◆ Exercise details ◆
From the entries below, transcribe exactly the lines between the line holding "Li6Mg7Ni12Ta2O27 | P-3m1" and the line holding "phonon 929 cm-1 |", inclusive; skip all other lines.

◆ Input data ◆
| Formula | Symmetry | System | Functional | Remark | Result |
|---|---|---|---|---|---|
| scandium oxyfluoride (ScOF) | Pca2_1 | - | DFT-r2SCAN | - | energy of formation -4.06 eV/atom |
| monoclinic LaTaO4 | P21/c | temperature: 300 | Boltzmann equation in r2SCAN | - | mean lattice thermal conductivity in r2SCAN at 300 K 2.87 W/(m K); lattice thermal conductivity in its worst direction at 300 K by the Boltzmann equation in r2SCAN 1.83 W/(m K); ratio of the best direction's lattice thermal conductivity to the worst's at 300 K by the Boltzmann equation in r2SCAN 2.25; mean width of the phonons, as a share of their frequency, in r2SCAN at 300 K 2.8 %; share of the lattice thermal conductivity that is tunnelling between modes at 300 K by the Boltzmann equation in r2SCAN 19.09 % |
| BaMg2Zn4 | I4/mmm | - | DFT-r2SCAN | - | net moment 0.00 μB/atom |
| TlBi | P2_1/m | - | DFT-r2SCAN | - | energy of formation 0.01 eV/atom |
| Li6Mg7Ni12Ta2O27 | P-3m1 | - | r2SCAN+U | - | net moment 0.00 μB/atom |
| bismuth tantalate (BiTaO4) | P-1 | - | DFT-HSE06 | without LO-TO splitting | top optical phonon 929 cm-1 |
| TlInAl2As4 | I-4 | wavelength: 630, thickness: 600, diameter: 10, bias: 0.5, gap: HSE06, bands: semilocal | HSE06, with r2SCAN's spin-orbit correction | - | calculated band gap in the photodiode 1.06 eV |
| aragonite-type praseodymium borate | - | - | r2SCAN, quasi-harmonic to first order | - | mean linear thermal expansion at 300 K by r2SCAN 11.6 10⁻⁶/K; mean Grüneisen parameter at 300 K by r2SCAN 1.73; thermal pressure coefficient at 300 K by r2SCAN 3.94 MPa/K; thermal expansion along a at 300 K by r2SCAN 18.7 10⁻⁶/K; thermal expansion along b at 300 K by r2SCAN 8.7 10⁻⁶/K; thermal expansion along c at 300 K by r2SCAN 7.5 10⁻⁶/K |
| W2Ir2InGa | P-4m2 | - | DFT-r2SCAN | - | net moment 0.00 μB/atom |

* * *

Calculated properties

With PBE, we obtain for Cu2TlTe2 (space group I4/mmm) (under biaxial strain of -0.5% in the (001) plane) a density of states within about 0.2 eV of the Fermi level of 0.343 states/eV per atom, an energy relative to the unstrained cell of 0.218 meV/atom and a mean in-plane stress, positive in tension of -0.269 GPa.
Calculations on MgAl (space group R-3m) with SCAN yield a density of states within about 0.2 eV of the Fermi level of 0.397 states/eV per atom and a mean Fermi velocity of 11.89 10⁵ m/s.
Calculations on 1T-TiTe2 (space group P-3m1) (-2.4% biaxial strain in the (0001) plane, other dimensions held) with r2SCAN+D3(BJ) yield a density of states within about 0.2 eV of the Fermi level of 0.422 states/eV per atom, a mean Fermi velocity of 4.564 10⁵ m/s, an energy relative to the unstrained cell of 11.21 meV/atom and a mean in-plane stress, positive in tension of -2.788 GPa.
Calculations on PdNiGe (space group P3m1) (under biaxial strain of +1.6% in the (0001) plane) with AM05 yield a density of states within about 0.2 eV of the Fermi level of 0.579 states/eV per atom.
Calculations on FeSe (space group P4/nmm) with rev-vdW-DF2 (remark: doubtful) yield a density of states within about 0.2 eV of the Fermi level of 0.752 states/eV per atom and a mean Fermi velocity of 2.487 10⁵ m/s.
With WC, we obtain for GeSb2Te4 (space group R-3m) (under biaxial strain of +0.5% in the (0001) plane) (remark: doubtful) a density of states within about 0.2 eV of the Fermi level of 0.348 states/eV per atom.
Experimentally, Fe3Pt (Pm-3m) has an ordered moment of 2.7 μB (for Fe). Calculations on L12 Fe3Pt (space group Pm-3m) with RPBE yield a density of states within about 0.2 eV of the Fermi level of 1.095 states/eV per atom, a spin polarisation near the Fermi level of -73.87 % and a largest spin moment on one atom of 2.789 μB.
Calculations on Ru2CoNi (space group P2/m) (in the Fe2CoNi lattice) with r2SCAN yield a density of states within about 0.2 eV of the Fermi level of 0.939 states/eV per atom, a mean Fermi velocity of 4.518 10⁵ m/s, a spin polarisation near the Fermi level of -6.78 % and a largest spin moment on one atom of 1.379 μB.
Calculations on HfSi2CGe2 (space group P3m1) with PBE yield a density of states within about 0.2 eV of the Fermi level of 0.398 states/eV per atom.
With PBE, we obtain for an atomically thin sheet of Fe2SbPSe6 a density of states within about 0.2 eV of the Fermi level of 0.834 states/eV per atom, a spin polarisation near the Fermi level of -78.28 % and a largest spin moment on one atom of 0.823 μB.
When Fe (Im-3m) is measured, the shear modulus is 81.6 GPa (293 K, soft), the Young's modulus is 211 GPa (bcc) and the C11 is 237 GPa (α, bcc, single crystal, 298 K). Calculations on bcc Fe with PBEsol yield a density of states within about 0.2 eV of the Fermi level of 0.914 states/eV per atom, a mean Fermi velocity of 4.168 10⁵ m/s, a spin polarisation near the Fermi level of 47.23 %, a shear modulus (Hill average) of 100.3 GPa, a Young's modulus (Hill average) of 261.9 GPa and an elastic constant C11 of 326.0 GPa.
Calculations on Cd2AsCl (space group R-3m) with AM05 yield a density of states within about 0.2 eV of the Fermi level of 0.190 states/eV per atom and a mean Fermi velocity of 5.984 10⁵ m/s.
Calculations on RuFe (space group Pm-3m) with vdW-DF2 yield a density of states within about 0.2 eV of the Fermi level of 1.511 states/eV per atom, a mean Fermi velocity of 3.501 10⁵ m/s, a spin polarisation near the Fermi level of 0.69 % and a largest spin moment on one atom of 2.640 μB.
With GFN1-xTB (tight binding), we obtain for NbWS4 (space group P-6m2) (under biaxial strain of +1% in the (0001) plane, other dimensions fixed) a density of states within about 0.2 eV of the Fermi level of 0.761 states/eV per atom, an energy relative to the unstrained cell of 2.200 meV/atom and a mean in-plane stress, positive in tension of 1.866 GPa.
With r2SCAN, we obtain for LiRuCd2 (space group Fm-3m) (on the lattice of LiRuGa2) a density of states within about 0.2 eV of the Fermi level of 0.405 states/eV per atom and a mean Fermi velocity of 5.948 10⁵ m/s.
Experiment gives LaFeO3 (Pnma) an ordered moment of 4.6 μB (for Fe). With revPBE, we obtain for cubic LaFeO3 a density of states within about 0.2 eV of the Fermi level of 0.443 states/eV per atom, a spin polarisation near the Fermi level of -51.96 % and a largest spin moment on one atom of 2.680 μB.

◆ Output ◆
| Li6Mg7Ni12Ta2O27 | P-3m1 | - | r2SCAN+U | - | net moment 0.00 μB/atom |
| bismuth tantalate (BiTaO4) | P-1 | - | DFT-HSE06 | without LO-TO splitting | top optical phonon 929 cm-1 |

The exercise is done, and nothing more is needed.